I get it. We all have credit boxes, risk parameters, investors, capital partners, and compliance teams who want us to stay in our lane, thank you very much. That's not a character flaw, that's just how the business works.
But here's what I keep thinking about: every time a factor declines a perfectly good business because it doesn't invoice, and every time a revenue-based lender passes on a company because it's too seasonal, that business owner walks out the door and into the arms of whoever will take them. Sometimes that's a great lender. But most of the time, it isn't.
And the kicker? We could have sent them to the right lender, but we chose not to.
Small Business Owners Don't Know What "Factoring" Means (and That's Not an Insult)

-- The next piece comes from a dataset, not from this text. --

Bi₂Sb₄Au₃ in C2/m by ML-r2SCAN → phonon free energy Fph(1000 K) -574 meV atom⁻¹
Er3CoC4 in Immm by ML-r2SCAN → phonon free energy Fph(1000 K) -238 meV atom⁻¹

Here's a truth we don't say out loud enough: the business owners we're trying to serve are not spending their spare time sitting around studying the difference between factoring, asset-based lending, bridge financing, short-term business loans, and lines of credit. They're running the business. They're managing employees, chasing invoices, dealing with broken equipment, and trying to figure out how to make payroll when three clients paid late and several new projects are on the horizon
When they come to us, the ask is simple: I need capital. Can you help?
Our industry's answer, way too often, is a polite version of: "Not really, no. Good luck though."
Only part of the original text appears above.